Error handling is missing (just throws an error), but that's okay if that's what you want. It makes things more readable.
search
is too long and nested too deeply. You should limit the number of layers of indentation much more for readability. Split out the middle into search_page
to make the pagination logic easier to understand:
def search_page(self, url, page_num)
with self.session.get(
url,
params={
'wbtreeid': 1001,
'newskeycode2': b64encode(query.encode()),
'searchScope': '0',
'currentnum': page,
},
) as resp:
resp.raise_for_status()
return BeautifulSoup(markup=resp.text, features='html.parser', parse_only=self.subdoc)
if n_pages > 1:
for page in count(1):
doc = search_page(resp.url, page)
print(f"Scraping page {page}/{n_pages}.")
docs.append(doc)
if page >= n_pages:
yield from docs
break
else:
doc = BeautifulSoup(markup=resp.text, features='html.parser', parse_only=self.subdoc)
yield doc
You have an error here--you mean to have an if-else
clause, not a for-else clause, because the else clause can never trigger in the original.
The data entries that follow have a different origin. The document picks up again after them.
Relaxed structures from a DFT study of these cases:
- Si vacancy in TaSi2 (P6222)
- Ta vacancy in TaSi2 (P6222)
- interstitial Si in TaSi2 (P6222)
- interstitial Ta in TaSi2 (P6222)
- Ta on Si's site in TaSi2 (P6222)
- off-center Si on Ta's site in TaSi2 (P6222)

They can include metastable forms and reference structures, such as a clean host or a free molecule. Learned potentials proposed many of the starting structures, and made any amorphous part.

A periodic cell (Si162Ta82), relaxed in r2SCAN:
244
Lattice="14.3266 0 0 -7.1633 12.4072 0 0 0 19.6811" pbc="T T T"
Si 1.185 0.655 1.042
Si 1.311 3.455 1.021
Si 10.734 3.545 0.978
Si -1.277 4.804 1.021
Si 5.914 0.656 1.08
Si 10.676 0.669 1.079
Ta -1.183 2.105 1.108
Ta 3.612 2.07 1.067
Ta 8.334 2.071 1.071
Si 6.016 3.486 1.077
Si 3.549 4.807 1.076
Si 8.255 4.809 1.055
Ta 1.192 6.195 1.088
Ta 5.96 6.218 1.081
Ta 10.72 6.212 1.077
Si -1.148 7.631 1.068
Si 3.646 7.629 1.088
Si 8.397 7.63 1.078
Si -3.646 8.937 1.081
Si 1.134 8.935 1.088
Si 5.91 8.941 1.089
Ta -1.192 10.341 1.083
Ta -5.974 10.352 1.089
Ta 3.587 10.359 1.089
Si -3.511 11.755 1.079
Si 1.248 11.751 1.08
Si 6.031 11.774 1.099
Si 11.499 2.678 3.031
Ta 0.145 4.349 3.057
Si 0.144 1.222 3.175
Si 2.437 2.858 3.247
Ta 9.465 4.153 3.216
Si -2.354 5.41 3.228
Ta 11.953 0.045 3.307
Si 4.785 1.317 3.266
Si 9.465 1.277 3.28
Si 7.129 2.817 3.262
Ta 4.789 4.151 3.268
Si 2.459 5.485 3.283
Si 7.132 5.462 3.269
Si -0.003 7.027 3.262
Si 4.779 6.981 3.279
Si 9.533 6.997 3.251
Ta -2.392 8.287 3.265
Ta 2.394 8.295 3.275
Ta 7.16 8.291 3.277
Si -4.773 9.596 3.273
Si 0.005 9.604 3.265
Si 4.776 9.606 3.281
Si -2.382 11.085 3.275
Si 2.397 11.094 3.274
Si 7.164 11.094 3.284
Ta -4.756 12.4 3.277
Ta -0.014 12.39 3.264
Ta -1.089 2.782 4.7
Si 10.595 5.131 5.213
Ta -1.201 6.185 5.418
Si -1.129 8.937 5.441
Si 3.684 0.637 5.465
Si 8.369 0.638 5.474
Ta 1.34 1.994 5.482
Ta 5.965 2.065 5.464
Ta 10.598 2.064 5.487
Si 3.544 3.5 5.459
Si 8.257 3.489 5.463
Si 1.178 4.727 5.454
Si 6.009 4.795 5.467
Ta 3.596 6.209 5.477
Ta 8.312 6.228 5.458
Si 1.151 7.607 5.458
Si 5.908 7.613 5.469
Si -3.646 7.665 5.472
Si 3.639 8.928 5.473
Si 8.41 8.931 5.469
Ta -3.575 10.333 5.467
Ta 1.195 10.332 5.463
Ta 5.984 10.33 5.479
Si -5.979 11.713 5.484
Si -1.245 11.744 5.466
Si 3.504 11.761 5.474
Si 13.229 0.49 5.614
Si -2.208 4.012 6.469
Si -1.123 7.684 7.621
Si 1.143 0.629 7.686
Si 5.907 0.647 7.657
Si 10.694 0.592 7.667
Ta 8.315 2.04 7.66
Ta 13.112 2.011 7.734
Ta 3.585 2.056 7.654
Si 1.227 3.452 7.654
Si 6.012 3.479 7.653
Si 3.526 4.782 7.66
Si 8.291 4.795 7.664
Ta -3.563 6.188 7.662
Ta 1.241 6.219 7.652
Ta 5.957 6.194 7.661
Si 3.647 7.615 7.663
Si 8.426 7.602 7.665
Si -3.636 8.921 7.667
Si 1.152 8.934 7.653
Si 5.916 8.909 7.663
Ta -1.188 10.338 7.653
Ta 3.58 10.327 7.665
Ta 8.361 10.315 7.671
Si -3.521 11.736 7.665
Si 1.238 11.725 7.667
Si 6.025 11.687 7.722
Si 10.61 3.142 7.902
Si -1.069 5.234 7.947
Si 4.776 1.305 9.843
Si 2.395 2.809 9.838
Si 7.156 2.825 9.849
Ta 4.777 4.132 9.845
Si 2.393 5.428 9.847
Si 7.155 5.451 9.846
Si 4.777 6.954 9.848
Si 9.555 6.961 9.843
Ta -2.383 8.266 9.847
Ta 2.389 8.268 9.848
Ta 7.168 8.263 9.849
Si 0.002 9.586 9.846
Si -2.383 11.087 9.844
Ta -0.002 12.398 9.849
Si 0.012 1.281 9.872
Si 9.533 1.277 9.871
Si 11.975 2.809 9.91
Ta 0.017 4.096 9.888
Ta 9.531 4.156 9.889
Si -2.441 5.445 9.914
Si 0.025 6.988 9.871
Si -4.769 9.573 9.852
Si 4.778 9.569 9.853
Si 2.389 11.082 9.853
Si 7.178 11.073 9.87
Ta -4.767 12.39 9.854
Ta 4.777 12.394 9.869
Si 8.403 0.649 12.041
Si 13.193 0.648 12.046
Si 3.643 0.651 12.031
Ta 1.199 2.066 12.036
Ta 5.966 2.063 12.03
Ta 10.738 2.061 12.039
Si 3.527 3.475 12.028
Si 8.282 3.471 12.043
Si 1.265 4.792 12.042
Si 6.025 4.791 12.031
Ta -1.188 6.202 12.034
Ta 3.585 6.202 12.03
Ta 8.358 6.2 12.03
Si -3.639 7.614 12.035
Si 1.149 7.617 12.04
Si 5.911 7.614 12.031
Si -1.134 8.925 12.031
Si 3.64 8.924 12.034
Si 8.417 8.923 12.034
Ta -3.577 10.332 12.029
Ta 1.193 10.336 12.035
Ta 5.968 10.335 12.037
Si -6.022 11.746 12.041
Si -1.253 11.747 12.031
Si 3.519 11.744 12.042
Si -1.248 3.483 12.065
Si 10.794 4.778 12.073
Si 1.136 0.655 14.216
Si 5.911 0.653 14.213
Si 10.688 0.65 14.22
Ta -1.194 2.066 14.221
Ta 3.583 2.065 14.213
Ta 8.357 2.066 14.218
Si 1.253 3.478 14.215
Si 6.027 3.478 14.211
Si 10.802 3.47 14.224
Si -1.248 4.796 14.219
Si 3.525 4.79 14.21
Si 8.295 4.793 14.214
Ta -3.584 6.205 14.22
Ta 1.196 6.203 14.216
Ta 5.968 6.203 14.213
Si -1.135 7.618 14.213
Si 3.64 7.614 14.216
Si 8.413 7.615 14.213
Si -3.641 8.928 14.214
Si 1.137 8.927 14.218
Si 5.909 8.925 14.217
Ta -1.193 10.338 14.214
Ta 3.582 10.336 14.219
Ta 8.357 10.337 14.218
Si -3.522 11.749 14.212
Si 1.253 11.748 14.218
Si 6.026 11.747 14.219
Ta 2.39 0.001 16.394
Ta 7.164 0.001 16.397
Ta 11.941 0.004 16.403
Si -0.003 1.308 16.395
Si 4.779 1.312 16.394
Si 9.55 1.309 16.397
Si 2.393 2.83 16.39
Si 7.159 2.827 16.393
Si 11.938 2.827 16.396
Ta 0.002 4.137 16.395
Ta 4.778 4.139 16.389
Ta 9.546 4.14 16.388
Si 2.394 5.45 16.393
Si -2.381 5.451 16.385
Si 7.162 5.451 16.394
Si 0.006 6.969 16.392
Si 4.779 6.968 16.397
Si 9.549 6.969 16.393
Ta -2.387 8.275 16.395
Ta 2.391 8.277 16.4
Ta 7.164 8.277 16.398
Si -4.774 9.585 16.397
Si 0.001 9.586 16.397
Si 4.779 9.587 16.403
Si -2.387 11.098 16.395
Si 2.39 11.099 16.4
Si 7.161 11.096 16.397
Si 10.797 4.828 18.537
Si 3.645 0.655 18.571
Si 8.416 0.655 18.578
Si 13.19 0.669 18.592
Ta 1.198 2.069 18.559
Ta 5.971 2.071 18.578
Ta 10.742 2.07 18.57
Si -1.252 3.474 18.571
Si 3.531 3.49 18.57
Si 8.293 3.486 18.566
Si 1.256 4.807 18.566
Si 6.024 4.801 18.574
Ta -1.197 6.217 18.564
Ta 3.586 6.215 18.576
Ta 8.353 6.216 18.573
Si -3.643 7.629 18.578
Si 1.141 7.621 18.577
Si 5.91 7.631 18.581
Si -1.139 8.937 18.577
Si 3.639 8.937 18.589
Si 8.412 8.94 18.581
Ta -3.581 10.345 18.577
Ta 1.196 10.34 18.58
Ta 5.968 10.356 18.59
Si -6.03 11.748 18.567
Si -1.25 11.752 18.577
Si 3.526 11.753 18.582

A periodic cell (Si162Ta82), relaxed in r2SCAN:
244
Lattice="14.3266 0 0 -7.1633 12.4072 0 0 0 19.6811" pbc="T T T"
Si 2.167 0.457 0.67
Si 5.978 8.61 0.943
Ta -0.049 0.086 1.093
Si 10.713 0.642 1.083
Si 5.983 0.658 1.099
Ta 8.371 2.068 1.094
Ta 3.757 2.186 1.095
Ta -1.322 2.291 1.093
Si 1.251 3.451 1.104
Si 6.083 3.475 1.095
Si 10.74 3.524 1.094
Si 3.523 4.817 1.088
Si 8.308 4.791 1.091
Si -1.259 4.868 1.093
Ta 5.953 6.143 1.087
Ta -3.585 6.209 1.093
Ta 1.187 6.192 1.093
Si -1.139 7.608 1.096
Si 3.602 7.555 1.088
Si 8.445 7.552 1.094
Si -3.599 8.869 1.093
Si 1.112 8.876 1.092
Ta -5.881 10.186 1.093
Ta 3.392 10.247 1.092
Ta -1.133 10.323 1.1
Si 1.23 11.765 1.098
Si -3.282 11.535 1.244
Si 5.684 10.758 1.516
Ta -4.755 12.4 3.234
Ta 11.933 0.013 3.28
Si 4.8 1.306 3.295
Si 9.552 1.316 3.282
Si -0.053 1.451 3.267
Si 2.397 2.813 3.255
Si 7.18 2.82 3.296
Si 11.905 2.867 3.323
Ta 4.785 4.136 3.281
Ta -0.011 4.167 3.282
Ta 9.534 4.156 3.3
Si 2.389 5.438 3.284
Si 7.169 5.444 3.288
Si -2.401 5.47 3.292
Si 4.782 6.935 3.279
Si 9.556 6.947 3.298
Si 0 6.953 3.287
Ta -2.37 8.253 3.304
Ta 2.393 8.258 3.285
Ta 7.164 8.29 3.267
Si -4.735 9.554 3.311
Si 0.013 9.568 3.306
Si 2.375 11.117 3.304
Ta 0.008 12.404 3.311
Si 4.703 9.518 3.372
Si 7.303 11.048 3.362
Si -2.307 11.061 3.377
Si 3.639 0.655 5.462
Si 8.422 0.663 5.481
Si 13.206 0.66 5.45
Ta 1.202 2.071 5.46
Ta 5.975 2.068 5.477
Ta 10.743 2.068 5.479
Si -1.256 3.498 5.477
Si 3.525 3.48 5.459
Si 8.299 3.483 5.481
Si 1.256 4.791 5.47
Si 6.028 4.793 5.47
Si 10.796 4.799 5.484
Ta -1.198 6.211 5.479
Ta 3.588 6.205 5.468
Ta 8.357 6.206 5.478
Si -3.637 7.619 5.486
Si 1.135 7.611 5.475
Si 5.919 7.616 5.469
Si -1.129 8.925 5.488
Si 3.608 8.913 5.513
Si 8.419 8.917 5.478
Ta -3.579 10.342 5.489
Ta 1.197 10.339 5.484
Ta 5.975 10.346 5.47
Si -5.989 11.783 5.488
Si -1.229 11.764 5.512
Si 3.534 11.755 5.482
Ta -1.193 2.068 7.648
Ta 3.582 2.07 7.65
Si 1.135 0.668 7.663
Si 5.913 0.665 7.67
Si 10.693 0.657 7.662
Ta 8.362 2.072 7.661
Si 1.25 3.481 7.651
Si 6.029 3.484 7.657
Si 10.803 3.483 7.661
Si -1.252 4.795 7.661
Si 3.524 4.788 7.651
Si 8.3 4.794 7.661
Ta -3.581 6.207 7.666
Ta 1.193 6.201 7.657
Ta 5.971 6.206 7.654
Si -1.135 7.615 7.666
Si 3.644 7.607 7.667
Si 8.417 7.618 7.662
Si -3.64 8.93 7.666
Si 1.135 8.925 7.664
Si 5.914 8.931 7.654
Ta -5.966 10.346 7.654
Ta -1.191 10.34 7.667
Ta 3.585 10.343 7.662
Si -3.519 11.757 7.664
Si 1.257 11.755 7.664
Si 6.033 11.758 7.654
Ta 2.387 0.003 9.842
Ta 7.164 0 9.845
Ta 11.94 -0.001 9.844
Si -0.003 1.315 9.84
Si 4.771 1.314 9.843
Si 9.553 1.311 9.845
Si 2.387 2.824 9.838
Si 7.162 2.826 9.842
Si 11.94 2.823 9.841
Ta 0 4.135 9.84
Ta 4.775 4.137 9.839
Ta 9.551 4.136 9.843
Si -2.387 5.447 9.844
Si 2.389 5.446 9.838
Si 7.163 5.449 9.84
Si 0.002 6.96 9.844
Si 4.779 6.959 9.842
Si 9.55 6.963 9.844
Ta -2.388 8.273 9.846
Ta 2.389 8.27 9.844
Ta 7.163 8.275 9.839
Si -4.776 9.588 9.843
Si 0.002 9.583 9.847
Si 4.778 9.583 9.842
Si -2.39 11.096 9.845
Si 2.389 11.096 9.847
Si 7.164 11.096 9.839
Si 3.638 0.654 12.026
Si 8.416 0.655 12.029
Si 13.189 0.66 12.028
Ta 1.194 2.066 12.024
Ta 5.97 2.066 12.024
Ta 10.745 2.068 12.028
Si -1.251 3.478 12.027
Si 3.523 3.479 12.021
Si 8.298 3.478 12.024
Si 1.252 4.79 12.023
Si 6.026 4.789 12.021
Si 10.803 4.791 12.024
Ta -1.194 6.204 12.025
Ta 3.581 6.204 12.023
Ta 8.356 6.204 12.022
Si -3.642 7.618 12.024
Si 1.135 7.617 12.026
Si 5.912 7.618 12.023
Si -1.137 8.929 12.028
Si 3.639 8.932 12.025
Si 8.412 8.93 12.025
Ta -3.584 10.341 12.029
Ta 1.193 10.341 12.029
Ta 5.968 10.342 12.026
Si -1.253 11.748 12.025
Si -6.028 11.751 12.029
Si 3.524 11.752 12.03
Si 5.917 0.648 14.201
Si 1.127 0.655 14.214
Si 10.687 0.658 14.217
Ta -1.194 2.067 14.22
Ta 3.577 2.067 14.206
Ta 8.36 2.068 14.211
Si 1.248 3.475 14.206
Si 6.029 3.48 14.204
Si 10.8 3.482 14.207
Si -1.255 4.793 14.207
Si 3.518 4.789 14.204
Si 8.3 4.791 14.202
Ta 1.188 6.201 14.206
Ta 5.967 6.201 14.201
Ta 10.742 6.205 14.202
Si -1.139 7.617 14.207
Si 3.631 7.619 14.198
Si 8.413 7.617 14.202
Si -3.643 8.927 14.206
Si 1.131 8.928 14.211
Si 5.904 8.926 14.204
Ta -1.197 10.339 14.213
Ta 3.579 10.34 14.218
Ta 8.35 10.339 14.214
Si 1.255 11.75 14.217
Si -3.528 11.751 14.214
Si 6.017 11.759 14.205
Si -0.011 1.301 16.418
Si 4.804 1.332 16.354
Si 9.549 1.308 16.398
Si 2.38 2.817 16.386
Si 7.168 2.823 16.393
Si 11.925 2.837 16.391
Ta 0.001 4.138 16.389
Ta 4.774 4.133 16.384
Ta 9.547 4.143 16.388
Si 2.378 5.445 16.387
Si 7.162 5.441 16.38
Si -2.391 5.457 16.384
Si 4.753 6.946 16.356
Si -0.003 6.962 16.387
Si 9.547 6.96 16.382
Ta -2.39 8.273 16.39
Ta 2.385 8.267 16.39
Ta 7.159 8.271 16.379
Si -4.769 9.575 16.39
Si -0.002 9.583 16.398
Si 4.776 9.583 16.406
Si -2.392 11.089 16.399
Si 2.387 11.095 16.409
Si 7.117 11.078 16.38
Ta -4.784 12.405 16.397
Ta -0.004 12.403 16.399
Ta 4.769 12.402 16.408
Si 3.733 0.686 18.495
Si -1.272 3.53 18.545
Si 5.901 7.529 18.491
Si -6.056 11.606 18.506
Si 8.423 0.649 18.584
Si 13.097 0.771 18.6
Ta 1.185 2.08 18.587
Ta 5.979 2.057 18.583
Ta 10.723 2.092 18.585
Si 3.512 3.502 18.564
Si 8.305 3.476 18.581
Si 1.248 4.793 18.586
Si 6.034 4.773 18.561
Si 10.79 4.814 18.575
Ta -1.202 6.229 18.568
Ta 3.58 6.195 18.557
Ta 8.365 6.179 18.564
Si -3.631 7.604 18.57
Si 1.131 7.599 18.572
Si -1.136 8.921 18.579
Si 3.632 8.903 18.573
Si 8.42 8.878 18.557
Ta -3.598 10.348 18.601
Ta 1.189 10.331 18.587
Ta 5.966 10.318 18.634
Si -1.234 11.734 18.589
Si 3.528 11.738 18.613

A periodic cell (Si162Ta82), relaxed in r2SCAN:
244
Lattice="14.3266 0 0 -7.1633 12.4072 0 0 0 19.6811" pbc="T T T"
Si 10.709 0.642 1.062
Si 1.135 0.656 1.089
Si 5.901 0.656 1.079
Ta -1.19 2.069 1.089
Ta 3.576 2.068 1.088
Ta 8.356 2.07 1.079
Si 1.251 3.482 1.092
Si 6.026 3.481 1.087
Si 10.811 3.487 1.086
Si -1.248 4.794 1.092
Si 3.523 4.789 1.09
Si 8.303 4.789 1.089
Ta -3.577 6.203 1.091
Ta 1.197 6.205 1.091
Ta 5.972 6.199 1.088
Si -1.133 7.619 1.09
Si 3.642 7.615 1.087
Si 8.423 7.613 1.089
Si -3.637 8.922 1.088
Si 1.136 8.928 1.088
Si 5.917 8.923 1.087
Ta -5.966 10.338 1.089
Ta -1.189 10.339 1.082
Ta 3.587 10.338 1.088
Si -3.533 11.757 1.075
Si 1.261 11.75 1.082
Si 6.036 11.75 1.089
Ta 7.153 0.006 3.232
Si 9.624 1.346 3.188
Si -2.423 11.07 3.226
Si 0.001 1.313 3.275
Si 4.769 1.312 3.27
Si 2.384 2.824 3.275
Si 7.158 2.824 3.264
Si 11.953 2.832 3.275
Ta 0.002 4.14 3.278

You would likely have caught the error with less nesting.
There is no reason to add the indentation of
with session.get(...) as resp:
resp.raise_for_status()
...
This is only needed for streaming output. Just use
resp = session.get(...)
resp.raise_for_status()
...
Don't use count
. Use range
which is more standard. The entire second loop can be replaced with
if n_pages > 1:
for page in range(1, n_pages+1):
print(f"Scraping page {page}/{n_pages}.")
yield search_page(resp.url, page)
else:
yield BeautifulSoup(markup=resp.text, features='html.parser', parse_only=self.subdoc)
The last change to make here is to simplify out one more layer (and make one less request), by assuming assuming the initial page is the first page of results already:
print(f"Scraping page 1/{n_pages}.")
yield BeautifulSoup(markup=resp.text, features='html.parser', parse_only=self.subdoc)
for page in range(2, n_pages+1):
print(f"Scraping page {page}/{n_pages}.")
yield search_page(resp.url, page)
You can check in your output that you were printing the first page twice (info/1012/1289.htm
appears twice for example) so this is better for the user too.
To clean search
further, separate out page fetching and scraping more cleanly--yield up resp.text rather than BeautifulSoup documents, and add a helper function which turns an iterable of HTML strings into an iterable of parsed documents. This removes some repetition.
Finally, there is some repetition in the parameters between grabbing the main page and the search page. Currently you are using the main page URL to reduce this... this is OK but you could also switch the main page to call search_page(1)
, and remove the first set of logic altogether. Whether this works depends on the website, which I'm not familiar with.